Workshops typically meet three or four times at the beginning of the semester to orient students to a subject area and to help them define their paper topics. The middle part of the semester is spent writing the paper and consulting with the workshop leader on an individual basis. During this period there are specialized "skills workshops" (on interviewing and data collection) that students are encouraged to attend. At the end of the workshop, students are often asked to present their rough drafts to other workshop members for comment and suggested revision.
Junior papers
A Junior Paper written in the Department of Politics is normally an essay of 20 to 35 double-spaced pages that is clearly focused on one or a few related political questions, problems, or issues.

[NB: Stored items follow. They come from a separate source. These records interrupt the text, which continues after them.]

Calculated properties

Crystal, Space group, Case, Functional, Remark, Result
low-density amorphous InGaZnO4 (4.75 g/cm³), -, "24 In atoms, pristine structure from quench run 7", LAK on r2SCAN geometries, "such values missed their lab check, which had only other elements; a learned potential made the glass", ¹¹⁵In C_Q magnitude averaged over all sites 227 MHz; magnitude of the ¹¹⁵In quadrupole coupling constant C_Q averaged over the 17 atoms with 5 O nearest neighbors 226 MHz; magnitude of the ¹¹⁵In quadrupole coupling constant C_Q averaged over the 5 atoms with 6 O nearest neighbors 183 MHz
rutile polymorph of TiO2, -, "(110) film strained 50% of the way to the lattice of MoO2, space group Imma, the ideal rutile cell's axes a ≤ b, single domain at 0 K and fixed strain", GGA-PBEsol, the same calculation in r2SCAN+rVV10 missed its lab check; undoped rutile TiO2 comes out much too soft, average static dielectric constant 135; static out-of-plane permittivity 124; εs along a 104; static dielectric constant along b 104; static dielectric constant along c 198
SiCH3 on the mixed cobalt/silicon-terminated CoSi (100) surface, -, -, r2SCAN+rVV10//rev-vdW-DF2, the same calculation in rev-vdW-DF2 missed its lab check; the slab's lower magnetic state isn't used, "formation energy relative to CH4(g), SiH4(g) and H2(g) -0.42 eV"
electron attachment to an isolated MnO(OH)2 molecule with dissociation into neutral MnO(OH) and the OH⁻ anion, -, -, ωB97M-V//ωB97X-D3(BJ), not checked against measurements; spin-contaminated, 0 K thermochemical threshold energy 1.41 eV
self-adsorbed Mo atom on the (110) plane of body-centred cubic Mo, -, surface reconstruction not considered, GGA-PBEsol, not checked against measurements, ΔEf (bulk reference) 1.28 eV
bare W(110), -, "surface W atom (bonded to 10 W, and to 2 C of the adsorbate; 0.2 Å above the adsorbate-free surface's top heavy atom; one of 2 alike) beside intact adsorbed tricarbonyl(2,3-dimethylbutadiene)ruthenium, coverage 0.88 per nm²", r2SCAN ΔSCF on r2SCAN+rVV10 geometries, "its lab check passed, but had no case like this; at best metastable, as a reacted form is lower", Fermi-referenced W 4f7/2 XPS binding energy calibrated to a single measured peak 31.51 eV; W 4f7/2 chemical shift referenced to the substrate's own W 4f7/2 line 0.12 eV; initial-state term of ΔEB(W 4f7/2) relative to the substrate line 0.27 eV; final-state contribution to the W 4f7/2 core-level shift relative to the substrate peak -0.15 eV
reduced-density amorphous SiO2, -, "reaction Si-O + HF → Si-F + H-O of one molecule with one Si-O bond, local geometry of one site selected for a low transition state: Si–O 1.61 Å, Si–O–Si 125°, 4 O nearest neighbours at the attacked Si, 2 Si at the leaving O", r2SCAN+rVV10, "barely checked against measurements; the glass is a bond-switching model; probably about 0.2 eV too low, to judge by coupled cluster on molecules; the highest of 2 saddles", energy of the activated complex relative to the free gas and the bare glass 0.37 eV; activation barrier ΔE‡ referenced to the molecule's most stable precursor state at the bond 0.66 eV
clean Si(100)-p(2×2) with buckled dimers, -, "C atom (in C3H8N; bonded to 3 H and C) of the adsorbed product of the step Hf(NEtMe)4 → Hf(NEtMe)3* + NEtMe*, 0.85 nm⁻² coverage", PBEsol ΔSCF on r2SCAN+rVV10 geometries, "its lab check passed, but had no case like this; the product may have lower forms", "C 1s BE (vs. E_vac of the adsorbate-free surface, one-point calibration to experiment) 289.81 eV"
Zr2Al2O7 (amorphous), -, "reaction Al-O + H2O → Al-OH + H-O of one molecule with one Al-O bond, at one 1.75 Å bond picked for a low transition state, with the attacked Al bonded to 4 O, and the leaving O to 2 Al and 1 Zr at angles of 108° and 112° to the bond, in the product", r2SCAN+rVV10, a learned potential made the glass; other bonds change too; the molecule falls apart with no barrier; the attacked bond doesn't fully break, Bader atomic charge Q of the attacked aluminum centre 2.52 e; q_Bader(leaving O) -1.49 e; partial charge (Bader) on the molecule's O -1.52 e; Bader effective charge of the H atom that undergoes transfer 0.63 e
N2H4* → 2 NH2* on NH-precovered Ir(111) (3.9 NH/nm²), -, lateral cell area: 1.03 nm², optB88-vdW//rev-vdW-DF2, not checked against measurements; the layer has a lower arrangement that the search missed; the search may have missed a lower arrangement of the layer, "reaction energy E_rxn, non-interacting separate adsorbates -0.79 eV"
zinc-blende GeSi, F-43m, "P on Si's site, ordered model, charge +1", GGA-PBEsol, -, interatomic separation r(P-Ge) for the 4 Ge atoms closest to P 2.42 Å; force constant k of the P–Ge stretch (4 nearest Ge atoms) 5.4 eV/Å²
pseudomorphic Mo on Fe(100), -, -, r2SCAN+rVV10, this method missed its lab check on wetting, "ΔEf (ML 1) per atom vs. unstrained bulk metal, negative for wetting 0.68 eV; differential formation energy per atom of monolayer 2 (reference: unstrained bulk metal) 0.50 eV; differential formation energy per atom of monolayer 3 (reference: unstrained bulk metal) 0.47 eV; change in surface energy on adding the first monolayer, relative to the bulk metal 1.35 J/m2; Eb per atom at 1 ML vs. free atoms (positive = bound) 5.30 eV; E_buried − E_overlayer per film atom, for the first monolayer under the top substrate layer 0.05 eV"
gas-phase dissociation MoO2Cl2(OMe2)⁺ (in loosely held pieces) → MoOCl2(OMe2)⁺ + O, -, -, ωB97M-V//ωB97X-D3(BJ), not checked against measurements, dissociation energy (T = 0 K) 3.11 eV
"extra calcium atom in a bond-switched, ordinary-density glassy SiO2 model", -, "for q = 0, averaged over cells with only the lowest-energy site of each counted", r2SCAN+rVV10 on r2SCAN geometries, not checked against measurements; the glass is a bond-switching model, dissolution energy relative to bulk Ca -0.83 eV; incorporation energy relative to an isolated Ca atom -3.07 eV
Si-O cleavage by HF(aq) in SiH2(SiH3)-OH (cluster model of Si), -, "with 3 extra explicit water molecules and 1 M etchant, via an associative route", LC-ωPBE-D3(BJ)/SMD//B3LYP-D4, this method missed its lab check, "Gibbs free energy of association of the separated reactants into the reactant complex at 25 °C 20.1 kJ mol⁻¹; Gibbs free energy of the first intermediate (adduct) relative to the separated reactants at 25 °C 56.9 kJ mol⁻¹; ΔG(IM2) relative to isolated reactants (adduct, T = 25 °C) 11.6 kJ mol⁻¹; Gibbs free energy of the product complex relative to the separated reactants at 25 °C 12.7 kJ mol⁻¹"
reaction Ta((CH3)3CN)(N(CH3)2)* → Ta(N(CH3)2)* + (CH3)3CN* on Si-terminated TaSi2(10-12), -, -, r2SCAN+rVV10//rev-vdW-DF2, this method puts whole depositions too far uphill, "reaction energy E_rxn, non-interacting separate adsorbates 0.43 eV"
"P42/nmc-phase HfO2 whose cation sites are 3.12% Mg and whose O sites are 1.56% vacant, the vacancies compensating the dopant", -, "Hf31MgO63 SQS supercell, one configuration, matched to the polar phase's (001) plane at -2% biaxial strain, own lowest-energy orientation", GGA-PBEsol, the same calculation in r2SCAN+rVV10 missed its lab check, relative energy with respect to the ferroelectric Pca2_1 film 48.1 meV per formula unit
baddeleyite-type HfO2, -, "Li dopant on a Hf site (Li_Hf), charge -1, atom: Li with 5 O at 1.94 to 2.30 Å, part of the defect", r2SCAN ΔSCF, "such values missed their lab check, which had only other elements", Li 1s core-level binding energy shift relative to substitutional Li on the Hf site in charge state -3 0.50 eV; initial-state Li 1s binding-energy shift with respect to the Li_Hf defect with charge -3 0.52 eV; final-state component of the Li 1s CLS (vs. Li_Hf with q = -3) -0.02 eV
the gas-phase reaction HfCpCl3 + cyclo[OSiH2OSiH2OSiH2] → Hf(OSiH2OSiH2OSiH2(cyclo[CHCHCHCHCH]))Cl3, -, second reactant: a molecular model of a siloxane ring of three Si; surface modeled: silica, r2SCAN-D4//ωB97X-D3(BJ), not checked against measurements, H(TS) − H(separated reactants) at 298 K on the singlet (S = 0) surface 168.4 kJ mol⁻¹
calcium-substituted zincblende GaN with a cation-site dopant fraction of 12.5% balanced by vacancies at 4.17% of the nitrogen positions, -, "unstressed, disorder represented by a single Ga42Ca6N46 quasirandom cell", r2SCAN+rVV10, not checked against measurements, energy above the wurtzite phase 40.1 meV per formula unit
amorphous TiO2 with 4.1 OH per nm², -, "reaction MoCl5 → MoCl4* + Cl* at a full inhibitor layer of butanethiol (bound by BuSH + OH* → C4H9S* + H2O; 2.7 per nm²), 1.46 nm² cell, gas at 10 Pa", transition-state theory on rev-vdW-DF2//r2SCAN+rVV10, "not checked against measurements; from a constrained structure, not a true saddle; one patch of a glass that a learned potential made; the product can fall back, so it assumes a further step that takes 1 s; with estimated vibrations", "log10 of the net rate per site in s⁻¹ at 250 °C, for this reaction in the absence of competing ones -7.5; log10 of the net rate per site in s⁻¹ at 400 °C, for this reaction in the absence of competing ones -9.0; log10 of the net rate per site in s⁻¹ at 550 °C, for this reaction in the absence of competing ones -9.9"
pristine Pt(111), -, "inhibitor layer of 3-hexyne (bound by hexyne → C6H9* + ½ H2), slab cell with a surface area of 1.67 nm²", rev-vdW-DF2//r2SCAN+rVV10, r2SCAN+rVV10 missed its lab check on layers' densities and losses, reaction energy per added molecule from 0 to 0.6 per nm² -2.52 eV; reaction energy per added molecule from 0.6 to 1.2 per nm² -2.36 eV; reaction energy per added molecule from 1.2 to 1.8 per nm² -2.14 eV; reaction energy per added molecule from 1.8 to 2.4 per nm² -1.74 eV; reaction energy per added molecule from 2.4 to 3 per nm² -0.90 eV; reaction energy per added molecule from 3 to 3.6 per nm² 0.58 eV
Pca2₁ ZrO2 with Sc on 3.12% and Nb on 3.12% of the cation sites, -, "unstressed, disorder represented by a single Zr30ScNbO64 quasirandom cell", r2SCAN+rVV10, -, effective CN of O 3.4; average length of bonds to O 2.140 Å
gas-phase dissociation Rh(MeCp) → Rh + MeCp, -, -, r2SCAN-D4//ωB97X-D3(BJ), not checked against measurements; a ground state's spin is unsure; an atom's spin-orbit lowering may be too small, bond dissociation energy at 0 K 3.02 eV
amorphous gallium zinc oxide with an atomic Ga:Zn ratio of 1:5, -, "Zn atom (neighbours O at 1.91, 1.94, 2.21 and 2.21 Å; nearest metal Zn at 2.81 Å; 2.09 Å from the defect) at an O vacancy (charge +1; the missing O was bonded to 4 Zn; nearest metals Zn at 2.0 Å, Zn at 2.0 Å, Zn at 2.1 Å, Zn at 2.2 Å and Zn at 2.8 Å)", HSE06 on r2SCAN geometries, not checked against measurements; a learned potential made the glass; it may ionize in a larger cell; the isotropic part lacks core polarization; this form is never the stable one in HSE06, ⁶⁷Zn Fermi contact coupling constant 115 MHz; principal ⁶⁷Zn hyperfine coupling constant of smallest magnitude 108 MHz; ⁶⁷Zn hyperfine tensor eigenvalue of second-largest magnitude 112 MHz; ⁶⁷Zn HFC tensor principal value of greatest magnitude 124 MHz
gaseous ScCl2(NCO), -, name: dichloro(isocyanato)scandium, ωB97X-D3(BJ), -, centre-to-ligand Sc–Cl distance 2.276 Å; distance between the scandium and nitrogen atoms 1.966 Å; Cl-Sc-Cl bond angle 121 deg; chlorine–scandium–nitrogen angle 119 deg
pristine TiN (100) facet, -, "surface Ti atom (bonded to 5 N, and to N of the adsorbate; 0.1 Å below the adsorbate-free surface's top heavy atom) beside intact adsorbed 1,2,4-triazole, 0.86 nm⁻² coverage", RPBE ΔSCF on r2SCAN+rVV10 geometries, "its lab check passed, but had no case like this; its calibration, in a metal, may not carry over", Fermi-referenced Ti 2p3/2 XPS binding energy calibrated to a single measured peak 454.84 eV
amorphous In-Ga-Zn oxide (In:Ga:Zn = 1:1:4), -, "O atom (bonded to 2 In and 2 Zn; 3.09 Å from the defect) at an O vacancy (charge +2; the missing O was bonded to 1 In and 3 Zn; nearest metals In at 2.0 Å, Zn at 2.4 Å, Zn at 2.4 Å, Zn at 2.5 Å and Zn at 3.1 Å)", HSE06 on r2SCAN geometries, such values missed their lab check; a learned potential made the glass, electric quadrupole coupling constant C_Q of the O-17 nucleus 2.18 MHz
bare Ru(0001), -, "reaction Ta(NtBu)(NMe2)3 → C10H26N4Ta* + H* (by C-H scission; Ta(NtBu)(NMe2)3 = (tert-butylimido)tris(dimethylamido)tantalum), 1.01 nm² cell", rev-vdW-DF2//r2SCAN+rVV10, not checked against measurements, energy change of reaction from isolated reactants to adsorbed products -3.80 eV
free pair of neutral neon and magnesium atoms, -, putative electronic ground state, scalar-relativistic r2SCAN, -, highest occupied molecular orbital energy at a separation of 2.4 Å -4.52 eV; highest occupied molecular orbital energy at a separation of 2.6 Å -4.60 eV; highest occupied molecular orbital energy at a separation of 2.8 Å -4.67 eV; highest occupied molecular orbital energy at a separation of 3 Å -4.72 eV; highest occupied molecular orbital energy at a separation of 3.25 Å -4.76 eV
cyclo[CH2CH2CH2CH2CH2] on Al-terminated θ-CuAl2(001), -, -, detailed balance with unit sticking on r2SCAN+rVV10//rev-vdW-DF2, the same calculation in rev-vdW-DF2 missed its lab check on binding energies, log10 of the desorption rate constant in s⁻¹ at 200 °C 11.8; log10 of the desorption rate constant in s⁻¹ at 300 °C 12.4; log10 of the desorption rate constant in s⁻¹ at 400 °C 12.7
"loss of one I atom from adsorbed AlClI to the surface, forming AlCl* and I*, on Al-terminated Al3Ta(110)", -, -, rev-vdW-DF2, this method puts whole depositions too far uphill, "reaction energy E_rxn, non-interacting separate adsorbates 0.42 eV"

The Junior Paper is not a passive review of the existing literature, nor a summary of facts, nor a long editorial. It presents a critical and creative analysis of a question, problem, or issue. A presentation of the student's own well-reasoned views is an essential part of this exercise. Policy recommendations are welcome but not required. The range of subjects suitable for such essays is very wide. Most projects involve the following elements: defining a significant question, formulating a hypothesis, gathering and assessing evidence, reviewing critically the work of others on this subject, evaluating alternative methods of inquiry, critically reviewing one's own arguments, and relating one's findings and conclusions to a larger political context of issues.
Students must obtain a passing grade in each of the two terms of junior independent work and an average of C or above (without rounding) in these two terms. (If the average of the Fall and Spring JPs is below a C, a third junior paper is required before entering the senior year with a grade that brings the average to a C or better.)

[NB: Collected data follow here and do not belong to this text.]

Formula  Space group  Case  Theory  Remark  Result
Pd₅HgSe  P4/mmm  DFT-r2SCAN optimised crystal structure  r2SCAN + Boltzmann transport with a constant mean free path  not checked against measurements  transverse orbital magnetoresistance Δρ/ρ (averaged over three axes, with field times mean free path at 100 T nm) 2.3 %; transverse orbital magnetoresistance Δρ/ρ (averaged over three axes, with field times mean free path at 1000 T nm) 48 %; longitudinal orbital magnetoresistance Δρ/ρ (averaged over three axes, with field times mean free path at 100 T nm) 0.66 %; longitudinal orbital magnetoresistance Δρ/ρ (averaged over three axes, with field times mean free path at 1000 T nm) 15 %
initially bare diamond(100), with symmetric dimers (2×1), after adsorbing 7.9 F per nm²  -  removal of one surface atom as CF4(g), 1.01 nm² cell  rev-vdW-DF2//r2SCAN+rVV10  not checked against measurements; an upper bound; r2SCAN+rVV10's magnetism here may be an artefact  removal energy (at the easiest site found, with any ligands taken from the surface) 8.84 eV
germanium-doped GaAs (F-43m) with a dopant concentration of 8.1×10²⁰ atoms/cm³ (3.7% of the arsenic replaced)  -  periodic charge-neutral doping, pristine r2SCAN lattice constants, SOC not included  HSE06 on r2SCAN geometries  this method missed its lab check  rise of the absorption edge 0.367 eV; optical effective mass of the holes 0.400 m_e; unscreened plasma energy 1.67 eV
amorphous SiO2 with 4.1 OH per nm²  -  band of the bend of OH bonded to Si (the higher in wavenumber of 2 such; one mode per cell) at the reacting site before the step O-H* + O-SiH3* → (O)2SiH2* + H2 (earlier: SiH3(NiPr2) binds at O-H and loses NiPr2 as HNiPr2), 1.5 nm² cell  r2SCAN+rVV10  one small patch, and a learned potential made the glass  share of the named motion in the band 69 %
hydroxylated monoclinic HfO₂(1̄11) surface (2.3 terminal OH/nm², 2.3 bridging OH/nm²)  -  surface Hf atom (bonded to 7 O; 1.8 Å below the adsorbate-free surface's top heavy atom) beside intact adsorbed HfCl4, surface coverage 0.76 nm⁻²  r2SCAN ΔSCF on r2SCAN+rVV10 geometries  its lab check passed, but had no case like this; partly dissociated, with a bond stretched by over 18%; its calibration, in a metal, may not carry over; at best metastable, as a reacted form is lower; a bond of the surface opens; less sure for a transition metal in a compound  core-level Hf 4f7/2 binding energy (from the vacuum level of the adsorbate-free surface, calibrated to one measured line) 21.32 eV
Rh  Fm3̄m  [112̄]-oriented open step edge on the (111) face, unreconstructed monatomic step, vicinal (132) surface, terrace width 5.3 Å, Rh atom with coordination number 11 (cutoff 3.20 Å)  GGA-PBEsol  -  outward displacement from the bulk site (normal to the vicinal surface) 0.03 Å; mean change in its bond lengths from the bulk -0.3 %; centre of its occupied d states (relative to the Fermi level) -2.96 eV
Fe adatom on free-standing 1L 1H-WSe₂ with a V_W + 3V_Se defect complex of adjacent sites, cut from the upper face  -  adsorbed from above  r2SCAN+rVV10  -  Bader charge of Fe 0.56 e; Hirshfeld moment of Fe 2.63 μB; net spin moment 2 μB; shortest Fe-Se distance 2.40 Å; shortest Fe-W distance 2.58 Å
β-Si₃N₄  -  Al substitutional on Si neighboring a C substitutional on Si, charge -1, atom: N with 1 C at 1.45 Å, 1 Si at 1.73 Å and 1 Al at 1.86 Å, 1.4 Å from the defect  r2SCAN ΔSCF  such values missed their lab check  core-level N 1s binding-energy shift (relative to the same site in the perfect crystal) -0.65 eV; core-level N 1s binding-energy shift (relative to the mean over N's sites in the perfect crystal) -0.95 eV; initial-state part of the N 1s shift (relative to the same site in the perfect crystal) -0.59 eV; final-state (screening) part of the N 1s shift (relative to the same site in the perfect crystal) -0.06 eV
aqueous equilibrium [Sb(OH)4]⁻ + C4H6O6 ⇌ [Sb(C4H3O6)(OH)]⁻ + 3 H2O  -  ligand, in any protonation state: L-tartrate  ωB97M-V/C-PCM//B3LYP-D4 with no outer waters  not checked against measurements, and ωB97M-V/SMD's mean absolute error on binding constants is 8.1 log units  log10 of the equilibrium constant at 25 °C 12.2
diamond cubic Si  Fd-3m  interstitial Mo, charge +1, spin 1/2, about C3v symmetry, nucleus: Si with 4 Si at 2.35 to 2.36 Å, 4.52 Å from the atom with the most spin, mean of 3 alike  DD-PBE0 on HSE06 geometries  sensitive to the k-mesh; the isotropic part lacks core polarization  isotropic ²⁹Si hyperfine coupling a -6.01 MHz; axial ²⁹Si hyperfine coupling b (A∥ = a + 2b) -0.36 MHz
180° domain wall on (010) in ferroelectric orthorhombic Pca2_1 HfO₂ with Al substituted for Hf at the wall  -  with the tetragonal pattern reversed and the polar layers in register, which is locally Pbca, at +1% biaxial strain across the polar axis, charge -1, defect at (0, 0, 0) of the non-polar parent's cell, one defect per 53 Å² of wall, wall moving with oxygen crossing the cation plane  PBEsol on r2SCAN+rVV10 geometries  not checked against measurements  barrier for the same area of wall without the defect 0.836 eV
glassy InGaZnO₄  -  Zn atom (bonded to 6 O; to 5 O without the defect; 3.12 Å from the defect) at an O vacancy holding one H (charge -1; as H on metal; the missing O was bonded to 1 In, 1 Ga and 2 Zn; nearest metals Zn at 1.9 Å, Zn at 2.1 Å, In at 2.7 Å, Ga at 2.7 Å and Zn at 3.1 Å)  r²SCAN  such values missed their lab check; a learned potential made the glass; metals trap two of the electrons, and in HSE06 such forms are almost never as stable as charge +1  quadrupole coupling C_Q of ⁶⁷Zn -11.5 MHz; field-gradient asymmetry η 0.46
amorphous Si2N2O  -  one Ar atom, at one cell's bottleneck, in a ring of 5 Si, 4 N and 1 O atoms, centred 1.82 Å from the nearest atom of the undisturbed glass, closest contact Ar to O 2.37 Å  rev-vdW-DF2 on r2SCAN+rVV10 geometries  not checked against measurements; a learned potential made the glass  barrier to permeation (highest point of the easiest path through the glass, relative to the free gas) 5.48 eV; barrier to diffusion (highest point of the easiest path through the glass, relative to the lowest site) 5.28 eV
SiH on the (111) surface of copper  -  -  optB88-vdW//rev-vdW-DF2  the same calculation in rev-vdW-DF2 missed its lab check  formation energy (against SiH4(g) and H2(g)) 0.03 eV
Al₂O₃(0001) (α phase, clean surface)  -  surface Al atom (bonded to 5 O; 1.5 Å below the adsorbate-free surface's top heavy atom) beside reacted SiMe2(NMe2)2 (split into C4H12NSi (on Al and O) and C2H6N (on Al)), surface coverage 0.73 nm⁻²  HSE06 ΔSCF on r2SCAN+rVV10 geometries  its lab check passed, but had no case like this; its calibration, in a metal, may not carry over; other products may be lower  core-level Al 2p3/2 binding energy (from the vacuum level of the adsorbate-free surface, calibrated to one measured line) 78.79 eV
the gas-phase dissociative electron attachment e⁻ + SiF3(NEt2) → SiF3⁻ + NEt2  -  -  PBE0-D3(BJ)//ωB97X-D3(BJ)  not checked against measurements  thermochemical threshold energy at 0 K 2.00 eV
reaction MoI₂* + H* → MoI* + HI* on Si-terminated tetragonal MoSi₂(112)  -  -  rev-vdW-DF2  this method missed its lab check; the saddle has no imaginary mode on a rigid slab; the top lies below the separated reactants or products  activation barrier from the separately adsorbed reactants 1.90 eV
fragmentation of an isolated InH₃(C₂H₄) molecule into InH₃⁻ and C₂H₄ upon electron attachment  -  -  CCSD(T)//ωB97X-D3(BJ)  not checked against measurements  thermochemical threshold energy at 0 K -0.24 eV
gaseous InMe(dmae)  -  name: (2-dimethylaminoethoxo)(methyl)indium  PBE0-D3(BJ)//ωB97X-D3(BJ)  not checked against measurements  vertical ionization energy 6.48 eV; adiabatic ionization energy 5.46 eV; vertical electron affinity 0.65 eV; adiabatic electron affinity 1.24 eV; anion vertical detachment energy 1.63 eV
amorphous oxide with a metal composition of In:Ga:Zn = 2:2:1  -  Ga atom (bonded to 4 O at 1.80 to 1.85 Å), melt-quench model no. 2, without defects  r2SCAN with semicore states  such values missed their lab check; a learned potential made the glass  quadrupole coupling C_Q of ⁷¹Ga -16.7 MHz
gas-phase reaction SiH4 → SiH3 + H  -  -  a collision-limit estimate on PBE0-D3(BJ) with Lindemann falloff  not checked against measurements  log10 of an upper bound on the rate constant in s⁻¹ (300 °C, in 100 Pa of N2) -19.7
W(CO)₆ on a suspended single layer of MoS₂  -  molecularly adsorbed at 0.72 per nm²  RPBE-D3//r2SCAN+rVV10  not checked against measurements  adsorption energy (negative if bound) -0.43 eV
N-terminated rock-salt TaN(111) / bcc Mo(110) junction  -  bottom-up sequence, lattice matching 5:6 (surface cells), largest strain 0.7%, in-plane rotation of close-packed rows 19° per successive crystal  r²SCAN  this method missed its lab check; an idealized interface  work of adhesion (between the lower TaN and the upper Mo) 2.52 J/m²
wurtzite AlN with Be on 16.7% of the cation sites and Sn on 16.7% of the cation sites  -  stress-free, one quasi-random Al32Be8Sn8N48 cell  GGA-PBEsol  not checked against measurements  lattice constant a 3.133 Å; lattice constant c 5.031 Å
aqueous cleavage of the Si-H bond of Si-H at a corner of a ten-atom cage cut from silicon and capped with H, as on a (111) face (a cluster model of silicon) by HF  -  3 extra explicit H2O, [etchant] = 1 M, direct route, no adduct  ωB97M-V/SMD//B3LYP-D4  this method missed its lab check  gas-phase electronic part of the Gibbs energy barrier at 25 °C 100.5 kJ/mol; continuum solvation part of the Gibbs energy barrier at 25 °C -8.3 kJ/mol; zero-point part of the Gibbs energy barrier at 25 °C -10.7 kJ/mol; thermal enthalpy part of the Gibbs energy barrier at 25 °C 4.6 kJ/mol; entropic (-TΔS) part of the Gibbs energy barrier at 25 °C 41.6 kJ/mol
4H-SiC  -  Ni substitutional on Si, 4H polytype, charge 0, spin 1, on the hexagonal site of Si, about Cs symmetry, nucleus: Si with 4 C at 1.88 to 1.89 Å, 3.1 Å from the atom with the most spin, mean of 2 alike  DD-PBE0 on HSE06 geometries  -  net spin on the atom (in its Voronoi cell) 0.014 electrons
thermally activated atomic layer deposition of CoSi on (100)-oriented, Co/Si-terminated CoSi via alternating pulses of Co(acac)3 (first) and SiH₂I₂ (second)  -  doses: 10 Pa for 2 s then 100 Pa for 10 s, with 5 s purges, acac: acetylacetonate  a mean-field microkinetic model on optB88-vdW//rev-vdW-DF2 (worse than guessing on published processes)  this model missed its lab check; the model has no sink for the precursor's carbon, so any that stays limits growth; some by-products' volatility is assumed; no growth of CoSi, with solid C favoured; that may be false, as this functional puts deposition too far uphill; not yet steady  net Co growth per cycle (300 °C) 0.00 atoms/nm²; net Si growth per cycle (300 °C) 0.0089 atoms/nm²
hydroxylated monoclinic ZrO2(-111), with 4.5 bridging OH per nm²  -  reaction O-[C3H9Si]* + Zr(NMe2)4 → O-Zr(NMe2)3* + [C3H9Si]NMe2 (Zr(NMe2)4 = tetrakis(dimethylamido)zirconium) at a full inhibitor layer of (dimethylamino)trimethylsilane (bound by SiMe3(NMe2) + H* → SiC3H9* + C2H7N; 3.0 per nm²), 1.33 nm² cell  HSE06-D3(BJ)//r2SCAN+rVV10  not checked against measurements  reaction energy (from the separated reactants to the adsorbed products) 2.01 eV; reaction energy (from the separated reactants to the separated products) -0.15 eV
interstitial Ir in amorphous MoN  -  starting positions at the largest voids, after relaxation, mean over sites  RPBE on r2SCAN geometries  not checked against measurements; a learned potential made the glass  solution energy (against bulk Ir) 1.31 eV
the reaction TiBr4* + Si* → TiBr3* + SiBr* on Si-terminated C54-TiSi2(111)  -  -  harmonic transition-state theory on rev-vdW-DF2  this method missed its lab check on barriers; the surface itself rearranges; the barrier may be too low, as DFT didn't follow the whole path  log10 of the forward rate constant in s⁻¹ (200 °C, per site at unit coverages) 8.9; log10 of the forward rate constant in s⁻¹ (300 °C, per site at unit coverages) 9.5; log10 of the forward rate constant in s⁻¹ (400 °C, per site at unit coverages) 10.0
BN  F4̄3m  Ti in an interstitial position, lowest-energy structure on the migration pathway  GGA-PBEsol  a rival form or path lies close; not checked against measurements  lowest principal value of the elastic dipole (positive if it expands the crystal) (charge +2, Fermi level at the valence band top) 39.1 eV; middle principal value of the elastic dipole (positive if it expands the crystal) (charge +2, Fermi level at the valence band top) 48.8 eV; highest principal value of the elastic dipole (positive if it expands the crystal) (charge +2, Fermi level at the valence band top) 50.3 eV
the gas-phase protolysis GeCl4 + N2H4 → GeCl3NHNH2 + HCl  -  -  PW6B95-D3(BJ)//ωB97X-D3(BJ)  -  reaction enthalpy at 298 K 36.0 kJ/mol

It is common, but by no means required, for junior paper topics, especially in the spring term, to serve as starting points for a senior thesis. Coordinating one or both junior papers and the senior thesis can enrich the sophistication of the senior project, but care should be taken, and advice should be sought before and during preparation of the projects, to ensure that each project meets requirements.
Policies on advisers and double-credit
- Ordinarily, both semesters of a student's Junior Independent Work may not be supervised by the same faculty member. On agreement of the Director of Undergraduate Studies, exceptions may be granted.
- Special permission is required to submit the same paper both for purposes of Junior Independent Work and for a course. Both the Departmental Representative for Juniors and all instructors involved must give their consent in writing. In cases where the course instructor is also the student's junior advisor, it may be required that the paper be second-read by another faculty member of the Department.
- One term of a student's work may be supervised by a faculty member outside the Department. The Departmental Representative must first approve the outside advisor before the deadline for submitting the name of the JP advisor. Further, the Departmental Representative for Junior Independent Work may require a second reading by a Politics faculty member for a paper supervised outside of the Department. If there is a difference in assigned grades, the two grades will be reconciled according to the procedures for grading senior theses.
Policies on paper drafts
Students are strongly urged to submit rough drafts of their junior papers to their independent work advisers, particularly in the fall semester. Comments received on a first draft may be crucial to the project's success.
The rough draft deadlines set by the Department are:
- For the Fall Junior Paper, the Monday after Thanksgiving
- For the Spring Junior Paper, the last Friday in March
Advisers are under no obligation to give detailed comments on preliminary versions of junior papers if they are submitted after the deadline.